The snow storm which dumped upwards of 30" on the DC area has been nicknamed "Snowmageddon" by President Obama, though I prefer "Snowpocolypse," but whatever. I have had an easier time than most, dealing with the inclement weather, as I really don't need to drive anywhere. I did do the "stocking up on supplies" thing on Thursday, the day before the storm hit. When I arrived at the Shoppers Food Warehouse, where I do such shopping, the place was so packed that there was not even a cart available (this branch has hundreds). I walked into the store, took one look at the lines at the checkout, and walked back out again. I drove instead to one of those Harris Teeters located in a parking garage (what's up with that trend?), where there were plenty of shopping carts and many fewer shoppers.
I think I have enough food to last until Easter. I settled in Friday night to enjoy the snow. I am by nature a hibernator, so being stranded in my condo for several days in a row held no fear for me. I was sorry to lose the rehearsals we had scheduled for the weekend; more on that in a mo'.
The storm affected just about every theatre in town, to one degree or another. My poor Wayside Theatre, which has been plagued with weather-related cancellations this winter, lost their weekend of The Buddy Holly Story, which is expected to be a big hit. But not if no one can get to the theatre. Closer to home, the Kennedy Center shut down for the whole weekend, releasing all those Shear Madness folks into the wild.

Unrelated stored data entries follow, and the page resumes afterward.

Computed values

Compound	Space group	System	Method	γ_surf [J m⁻²]
CoGaAl	Pnma, #62	(212)-oriented surface, nonmagnetic calculation	r2SCAN	1.62
AgSn2Sb3	Cc, #9	(22-1)-oriented surface	r²SCAN+rVV10	0.56
Hg2In4Pb3	P-3m1, #164	(01-13)-oriented surface	r2SCAN	0.29
Ba2WO5	Pca21	(110) surface	r2SCAN	0.51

- defect chalcopyrite mercury thiogallate: PBEsol static relative permittivity 11.5
- S [Pm-3m]: PBE B0 84 GPa [measured: S (Fddd): bulk modulus = 7.8 GPa (298 K)]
compound	system	method	remark	oxygen-17 quadrupolar coupling C_Q [MHz]
a-InGaO (In:Ga = 3:1)	O atom (bonded to 3 In at 2.04 to 2.07 Å), defect-free, quenched sample 3	r²SCAN with semicore states	such values missed their lab check; a learned potential made the glass	5.69
reduced-density amorphous InGaZnO4 (ρ = 5.53 g cm⁻³)	O atom (bonded to 1 In, 1 Ga and 2 Zn at 1.85 to 2.55 Å), defect-free, quenched sample 1	r²SCAN with semicore states	such values missed their lab check; a learned potential made the glass; the sign means little, as η is near 1	1.88
amorphous mixed oxide of indium, gallium and zinc in the atomic proportions 5:1:6	O atom (bonded to 1 In and 3 Zn; 2.97 Å from the defect) at an O vacancy (charge 0; the missing O was bonded to 1 In, 1 Ga and 2 Zn; nearest metals Ga at 1.5 Å, In at 2.0 Å, Zn at 2.1 Å, Zn at 2.8 Å and Zn at 2.9 Å)	HSE06 on r²SCAN geometries	such values missed their lab check; a learned potential made the glass	3.57
amorphous mixed oxide of indium, gallium and zinc in the atomic proportions 1:2:1	O atom (bonded to 2 In and 1 Ga at 1.90 to 2.25 Å), defect-free, quenched sample 3	HSE06 on r²SCAN geometries	such values missed their lab check; a learned potential made the glass	5.03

Calculated properties

## CsRbNbVN₄ in F-43m, #216
HSEsol results
remark: doubtful: the cell and its end members may not have kept one structure
ΔH_mix relative to CsRbV₂N₄ (F-43m) and CsRbNb₂N₄ (F-43m): 4.990 meV atom⁻¹

## Hf₆GaBi₂ in P-62m, #189, (10-10) surface, film 19.7 angstroms in thickness
r²SCAN+SOC results
D(E) averaged from about 0.2 eV below to about 0.2 eV above EF: 0.671 states/eV per atom

## Sr₂Ga₃ in Cmcm, #63
r²SCAN results
lattice parameter a: 4.784 Å
b-axis length: 26.98 Å
unit cell dimension c: 4.320 Å

## U₂BiN₂ in I4/mmm, #139, (101) surface, film 7.4 angstroms in thickness
PET-OMat-S (machine-learned potential) results
surface energy per unit area: 1.07 J/m^2

## Y₃Ag₂Si₄ in C2/m, #12, (010) surface, film 4.2 angstroms in thickness
GGA-PBEsol results
work function φ: 3.98 eV

## AuAg in Pmma, #51, (110) surface, film 12.2 angstroms in thickness
EAM (force field) results
surface energy per unit area: 1.15 J/m^2

## scheelite lutetium orthoniobate, (001) surface, film 8.1 angstroms in thickness
HSE results
theoretical direct band gap: 5.437 eV

## MgBe₂S₃ in Cc, #9, (010) surface, film 5.5 angstroms in thickness
r²SCAN results
electron affinity χ: 2.69 eV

Even the mighty Shakespeare Theatre Company had to cancel several previews for their upcoming rep. I bet they tore their hair out over that; the Shakes hates cancelling performances for any reason. I am recalling the year I worked there, back in the late 90s, when a huge snow storm similar to this one shut down the city. We were in performance with Henry V, starring that fine classical actor Harry Hamlin, and the theatre was forced to cancel one single performance. Cleanup had barely begun when it was announced that Henry was back on the next night, the only theatre in town to reopen so quickly. Hamlin himself was dispatched to local radio stations to promote the show, and urge patrons to brave the weather and attend. We got wild applause as soon as the curtain rose that night, and the actors spontaneously applauded the audience in return. It was a memorable moment.

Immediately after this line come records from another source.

{"formula": "2H-SiC", "sg": "P63mc", "xc": "TASK", "computed difference between the minimum direct gap and the fundamental gap with the TASK functional [eV]": 2.03}
{"formula": "CoOs2P6(20-3) surface", "sg": "P-1", "case": "no spin", "xc": "r2SCAN", "surface formation energy [J m-2]": 1.58}
{"formula": "ScInS2", "sg": "R-3m", "xc": "HSE06", "cell volume per atom [Å^3/atom]": 22.8}
{"formula": "Zn3GaAl4", "sg": "R3m", "xc": "r2SCAN", "cell volume per atom [Å^3/atom]": 15.5}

Computed values

According to DFT-r2SCAN, Bi substituting for Se (site 2 of 2) in RbSe [P31m] (1 in 18) has a substitution energy of 2.0 eV.
At the MACE-MPA-0 (machine-learned potential) level, GaAl2P2Sb [Cm, no. 8] shows a ΔH_f of -0.4 eV per atom.
At the PBEsol+DMFT level, Mn substituting for Co (next to 6 Co and 6 Cu) in Co4NiCu3 [R-3m] (1 in 16) shows a maximum long-time d-shell magnetic moment in the paramagnetic phase of 3.391 μ_B and a max. d-shell μ_inst of 3.581 μ_B.
According to TM, a Te dopant on a Sb site (Te_Sb) in B4PAsSb2 [I-42m, no. 121] (substituted fraction x = 1/8) has a computed largest energy gap near the Fermi level of 0.573 eV and a computed HOMO-LUMO gap of 0.000 eV.
According to B1WC, MgGa2SnAs4 [I-42m, no. 121] has a computed largest energy gap near the Fermi level of 1.076 eV and a computed HOMO-LUMO gap of 1.076 eV.
At the DFT-HSE06 level, a Mg2CuAl(110) slab [P4mm, no. 99] (6.4 Å thin film) (remark: doubtful: it includes the strain energy of another functional's geometry) shows a γ_surf of 0.9 J m⁻².
At the r2SCAN+SOC level, a Rh3Pt(0001) slab [P6_3/mmc, no. 194] (6.6 Å thin film) shows an E_vac − E_F of 5.4 eV.
According to DFT-r2SCAN, a CoCuSn4(11-20) slab [R-3m, no. 166] (6.6 Å thin film) has a density of states within about 0.2 eV of the Fermi energy of 0.719 states/eV per atom.
According to DFT-HSE06, a MgPb2S3(11-20) slab [P-3m1, no. 164] (12.0 Å thin film) (remark: doubtful: the cells may differ in a second way, such as a distortion that only some of them made, so their differences needn't come from the stated change) has a γ_surf of 0.3 J m⁻².
According to r2SCAN+rVV10+SOC, a Zr4Sn2CN(11-20) slab [P-3m1, no. 164] (8.3 Å thin film) has an E_vac − E_F of 3.5 eV.
According to DFT-r2SCAN, Al substituting for Ga in Sc4Rh2PtGa [R-3m] (1 in 4) has a density of states within about 0.4 eV of the Fermi energy of 0.518 states/eV per atom.
At the r2SCAN+SOC level, TaMoN2 [P-6m2, no. 187] shows an atomic volume of 10 Å³/atom.
At the HSE12 level, a sheet of RhPoBr [C2/m, no. 12] (3 monolayers) shows a valence band maximum below the vacuum level of 5.7 eV.
According to DFT-r2SCAN, the (11-20) surface of RbMgIrCl6 [P312] (12.5 Å film) has a γ_surf of 0.4 J m⁻².
At the r2SCAN+D3(BJ)-ATM level, a N dopant on a S site (N_S) (site 1 of 6) in Hg2Zn5S6Se [Cm, no. 8] (with 16.7% nitrogen) (remark: doubtful) shows a net μ_spin per cell of 0.415 μ_B and a largest atomic spin magnetic moment of 0.124 μ_B.
At the r2SCAN+SOC level, a BaBi5(100) slab [Immm, no. 71] (7.6 Å thin film) (remark: doubtful: the cell's symmetry or starting geometry may have kept it from a lower structure) shows an E_vac − E_F of 3.6 eV.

Within PET-OMat-S (machine-learned potential), the Mo-Co-Ni compound MoCoNi in #156 is found to have a stiffness matrix element C44 of 78.39 GPa, a Poisson's ratio (Hill) of 0.378, a longitudinal wave speed c_L in a polycrystal of 5.290 km s⁻¹, a polycrystalline shear wave velocity of 2.344 km s⁻¹ and an elastic Debye temperature θ_D of 338.5 K.
PbWSi₂O₈ in #6 was studied in r2SCAN, where its hole conductivity effective mass (directional harmonic mean) equals 0.833 m_0.
SiGe₃N₄O₂ in #1 (+1.6% [010] uniaxial strain) was studied in PBE, where its effective mass of electrons equals 0.37 m_0.
Within EAM (force field), Fe7Pt8Pd in Cmmm is found to have a minimum optical phonon frequency ω_min at the Γ point (imaginary modes negative) of 49.45 1/cm.
Experiment gives unstrained FeB (Pnma) an ordered moment of 1.1 μB (for Fe, 4 K, magnetisation). the iron boride FeB in #62 (+2.4% [010] uniaxial strain) was studied in WC, where its density of states within about 0.2 eV of the Fermi energy equals 0.809 states/eV per atom, its spin polarization P close to the Fermi level equals -78.98 % and its maximum local spin moment equals 1.147 μB.
the magnesium tin oxide MgSn₃O₄ in #99 was studied in MACE-MPA-0+D3(BJ) (machine-learned potential) (remark: doubtful: the cell is unstable against strain in DFT), where its Hill-averaged shear modulus G_H equals 18.26 GPa, its E_Hill equals 48.64 GPa, its stiffness matrix element C11 equals 102.6 GPa, its stiffness matrix element C12 equals 85.12 GPa, its stiffness matrix element C13 equals 26.34 GPa and its stiffness matrix element C33 equals 41.27 GPa.
the tungsten tin telluride WSnTe₄ in #156 (at 1.5 GPa) was studied in LDA (remark: doubtful: the result may have an error that comes from the set-up or the analysis), where its density of states within about 0.2 eV of the Fermi energy equals 0.554 states/eV per atom.
Within PBEsol, CdHgS2 in P3m1 (+2% uniaxial strain along [0001]) is found to have a minimum optical phonon frequency ω_min at the Γ point (imaginary modes negative) of 33.64 1/cm.
Within vdW-DF-cx, Sc4InYN6 in Cm is found to have an effective mass of electrons of 0.30 m_0.
Mo₂S₃Se in #156 was studied in PBE+D3(BJ), where its calculated E_g (direct) equals 1.306 eV.
When unstrained NiGe (Pnma) is measured, the volume is 13.40 Å³/atom (diffraction). MnP-type NiGe (-0.8% equibiaxial strain in (010)) was studied in PET-OMAD-S (machine-learned potential), where its mean atomic volume equals 13 Å^3/atom.
Experiment gives SrHfO3 (Pnma) a Young's modulus of 219.8 GPa (polycrystal). Experiment gives SrHfO3 (orthorhombic perovskite, Pnma) a shear modulus of 87.9 GPa (ceramic, 298 K, 91% dense, ultrasonic pulse-echo). Within PET-MAD-S 1.6+D3(BJ) (machine-learned potential), cubic SrHfO3 in Pm-3m is found to have a Hill-averaged shear modulus G_H of 108.2 GPa, an E_Hill of 267.7 GPa, a stiffness matrix element C11 of 371.5 GPa, a stiffness matrix element C12 of 68.70 GPa, a stiffness matrix element C44 of 86.17 GPa and a Poisson's ratio (Hill) of 0.237.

First-principles data

| crystal | symmetry | theory | theoretical Eg^dir [eV] |
|---|---|---|---|
| SrGeSe2 | Pmc21 | r2SCAN meta-GGA | 1.02 |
First-principles data

Within HSE06 hybrid DFT, MgHgTe2 (P-4m2) is found to have a cell volume per atom of 34.5 Å3/atom.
DFT results

We ran PET-OMat-S (machine-learned potential) on CsZn₄Sb₂As in P4/mmm and found that its Hill shear modulus is 11.60 GPa, its modulus of elasticity (Hill average) is 30.06 GPa, its C11 is 54.15 GPa, its C12 is 22.74 GPa, its C13 is 15.00 GPa and its C33 is 26.14 GPa.

When LuNi₄Ga₂Al intermetallic in R3̄m is calculated with SevenNet-0 (machine-learned potential), the formation enthalpy is -0.53 eV/atom.

We ran M06-SX on Cd₅HgS₄Se₂ in P3m1 and found that its calculated minimum direct energy gap is 1.384 eV.

We ran HSE06 on LaAu₂Zn₂ intermetallic in I4/mmm and found that its calculated E_g is 0.00 eV.

We ran TM on the lithium lanthanum ruthenium oxide LiLa₂RuO₆ in P2₁/c (+2.4% biaxial strain parallel to (001)) and found that its highest spin moment of any atom is 1.930 μB and its optical transition energy (median) is 5.977 eV. In the lab, unstrained LiLa2RuO6 (P21/c) shows an ordered moment of 2.2 μB (for Ru, give or take 0.2, by neutron diffraction).

We ran v2-sregTM on BaAgNiAl5 in C2 and found that its mean density of states in a window of roughly ±0.4 eV centred on E_F is 0.319 states/eV per atom.

When elemental chlorine (Cl) in Fmmm is calculated with HSE06+D3, the cell volume per atom is 34.0 A^3/atom. In experiments on Cl (Cmce), the volume is 28.35 Å³/atom (100 K, diffraction).

We ran HSE06 on powellite (calcium molybdenum oxide) (-0.8% biaxial strain parallel to (100)) and found that its calculated E_g is 5.02 eV. As measured, unstrained CaMoO4 (I41/a) has a band gap of 4.76 eV (single crystal, optical absorption edge).

We ran HSE06 on In2S3 in R-3c and found that its calculated E_g is 1.41 eV. Experiment gives In2S3 (I41/amd) a band gap of 2.1 eV.

We ran r²SCAN on ScAuIn₅ intermetallic in P4/mmm (uniaxially strained by -2% along [001]) and found that its cell volume per atom is 23.3 A^3/atom.

We ran evGW@r²SCAN on BiSbS₃ in C2/m (same cell size and shape as BiSbSe₃) and found that its calculated minimum direct energy gap is 1.769 eV.

We ran LDA on uranium monoarsenide (UAs) in P6₃/mmc and found that its total magnetic moment per atom is 1.32 μB per atom.

We ran r²SCAN on Ni5Al in Pmmn and found that its unit-cell edge length a is 3.520 angstrom, its unit cell dimension b is 7.444 angstrom, its unit-cell parameter c is 4.953 angstrom, its calculated density is 8.200 g/cm³ and its average distance from each atom to its closest neighbor is 2.455 angstrom.

When Hf₄FeZn₃ intermetallic in P4/mmm (ferromagnetic) is calculated with PBEsol, the polycrystalline shear wave velocity is 2.057 km/s and the Debye temperature derived from elastic moduli is 268.5 K.

When cubic Hf3N4 in I-43d (-3% biaxial strain in the (110) plane) is calculated with DD-r²SCANH+SOC, the calculated minimum direct energy gap is 1.819 eV. As measured, unstrained Hf3N4 (cubic (c-Hf3N4), I-43d) has a band gap of 1.8 eV.

We ran PET-MAD-S 1.6+D3(BJ) (machine-learned potential) on the sodium cadmium indium sulfide NaCd₂InS₄ in I4̄2m and found that its Hill shear modulus is 11.12 GPa, its modulus of elasticity (Hill average) is 31.07 GPa, its C11 is 64.19 GPa, its C12 is 46.90 GPa, its C13 is 47.18 GPa and its C33 is 50.63 GPa.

I seem to have digressed into Memoryland. It occurs to me that The Shakes is coincidentally previewing Henry V right now; I wonder if anyone at the theatre has noticed that when they do that play, weather wreaks havoc. I noticed that the theatre did not cancel Sunday night, with hugely discounted tickets (10 bucks for all seats! That's a savings of about 65 dollars) made available to try to paper the house.
Rehearsals all over town were affected by the storm, too. Those cannibals over at Signature Theatre in Shirlington planned ahead, and put all their cast and crew in a hotel for the weekend. They were in the midst of tech for Sweeney Todd, and if there is any show which cannot afford to lose tech rehearsals, Sweeney Todd is it. Their previews begin this week; I heard their final invited dress on Sunday was a success.
I haven't heard what the end result was over at Adventure Theatre in Echo Park, but they were also teching their show, scheduled to open this week as well. Someone said the theatre actually lost power, so absolutely no progress could be made there.
My buddy Steve Carpenter is also in tech, for Mauritius at Bay Theatre in Annapolis. Usually a large number of actors and techies live in DC, and the commute between the two cities was impossible for most of the weekend. The theatre announced yesterday that the show's opening night has been postponed.
Which brings me to my own show, Lord Arthur Savile's Crime at the Washington Stage Guild. We have lost three rehearsal days so far, but the greater loss has been a technical one. The company's new space, a charming spot attached to a Methodist church, was used for years by a community theatre. The Stage Guild has higher production standards, of course, so some pretty substantial improvements have been planned to make the theatre more appropriate for professional productions. Namely, a lighting grid and new floor were to be delivered and installed this weekend; that, as you can guess, did not happen due to the storm. After careful deliberation (hopefully over some Jameson's), our glorious leaders Ann and Bill decided that the show's opening should be postponed a week. These technical aspects must be handled, and there are question marks regarding when the large delivery trucks can use the city streets again. There are mountains of snow on every corner and lining every curb, making negotiating the streets very problematic.
For now, we wait, and hope that the dire predictions regarding the next storm, scheduled for tomorrow and possibly going to dump another 10-20 inches of snow, are exaggerated. Snowmageddon may have a sequel.